The word Dharamsala is a Hindi word that is difficult to translate directly into English. A loose translation means ‘spiritual dwelling’ or ‘sanctuary’. The indigenous people of the area are the Gaddis, a predominantly Hindu group. Due to their nomadic nature and lack of permanent settlements, the Gaddis lost a significant amount of their land when the British and Gurkhas arrived to settle.

The Tibetan settlement in Dharamsala commenced when the Dalai Lama fled Tibet in 1959 and the Prime Minister of India allowed him and those who followed him to settle in McLeod Ganj (Upper Dharamsala). In 1960, a ‘Tibetan-Government-in-Exile’ was established and since then many institutions have evolved to protect precious religious, cultural and historical documents from Tibet. Today, McLeod Ganj has become known as ‘Little Lhasa’ (after the capital of Tibet) and many thousands of Tibetans call it home. Brightly coloured flags featuring a striking snow lion in the centre are ubiquitous. This is the Tibetan national flag, which flies freely in exile but is outlawed in Tibet.

Dharamsala has also become a thriving tourist destination for spiritual seekers, human rights activists, volunteers and genuine travellers keen to absorb the vibrant atmosphere and enjoy some scenic treks in the Kangra Valley.

For food lovers, Dharamsala is a-dream-come true. Not only can you treat yourself to tasty Indian curries, you can tantalise your tastebuds with the delights of Tibetan and Nepalese food. Momos (dumplings) are very suitable to the western palate and are available in abundance at street stalls and in restaurants. Thukpa is a rich soup popular in Tibet, Nepal and Bhutan. Of course any dish must be washed down with a chai tea, a lassi, Tibetan butter tea or even a local beer.

For history and culture buffs, no trip to Dharamsala is complete without a visit to the Norbulingka Institute. The main building is shaped like the Dalai Lama’s traditional summer residence in Tibet. The purpose of the Institute is to preserve and protect Tibetan language and its rich cultural heritage.

The Tibetan Children’s Village (TCV) is often the highlight of any visit to this region. TCV takes care of and educates orphans and refugee children from Tibet. It is now part of a network that has spread across India and cares for over 12,000 children.

The trekking

Dharamsala is the starting point for many treks into the surrounding mountains and in particular, over the Dhauladhar range and through the Kangra Valley.

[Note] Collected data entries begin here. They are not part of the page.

Task: estimate the LDA result for the neutral point defect v_{Al} (next to 8 Al, 2 Nb and 2 Ta) in monoclinic Ta-Nb-Al compound TaNbAl6 [C2/m] (24 atoms per supercell, pure elements as reference) (remark: doubtful: it includes the strain energy of another functional's geometry).
Answer: E_form 2.53 eV

Q: What does revPBE give for the neutral point defect Ba_{i} in tetragonal Ba2HfO4 (barium hafnium oxide) [I4/mmm] (35 atoms per supercell, pure elements as reference) (remark: doubtful: it includes the strain energy of another functional's geometry)?
A: The E_form is 6.13 eV.

Task: estimate the PBEsol result for the neutral point defect v_{Sc} (site 3 of 3) in orthorhombic Sc3InAlN5 (scandium indium aluminum nitride) [Imm2] (30 atoms per supercell, pure elements as reference) (remark: doubtful: it includes the strain energy of another functional's geometry).
Answer: E_form 9.47 eV

Task: estimate the PET-OMat-S (machine-learned potential) result for the neutral point defect Mo_{V} in trigonal Mo1 S1 Te3 V1 [P3m1] (24 atoms per supercell, pure elements as reference) (remark: doubtful: it includes the strain energy of another functional's geometry).
Answer: E_form 0.26 eV

Task: estimate the SevenNet-0 (machine-learned potential) result for the neutral point defect v_{O} (next to 1 Hf and 2 Ru) in orthorhombic HfRu2IrO8 (hafnium ruthenium iridium oxide) [Pmmm] (24 atoms per supercell, pure elements as reference).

A typical Inspired Adventures trek takes you on a five-day journey into the mountains and villages beyond Dharamsala. Starting with a 14km trek to the picturesque Kareri Village, the trek continues through mixed forests of oak, rhododendron and pine on to Triund, an alpine meadow located on the top of a high ridge. From here, the views are second-to-none: the perpetually snow-capped Dhauladhar peak on one side and the Kangra Valley on the other. Day four takes you to a shepherd camp at Laka Got, situated at the snout of a glacier. Caves and pastures dot the mountain creating a dynamic layered landscape unique to this area. The last day of the trek offers epic views of the valley below and the peaks above as you descend down a grassy ridge to the village of Bhagsu Nag where a vehicle awaits to take you back to Dharamsala for a celebratory dinner.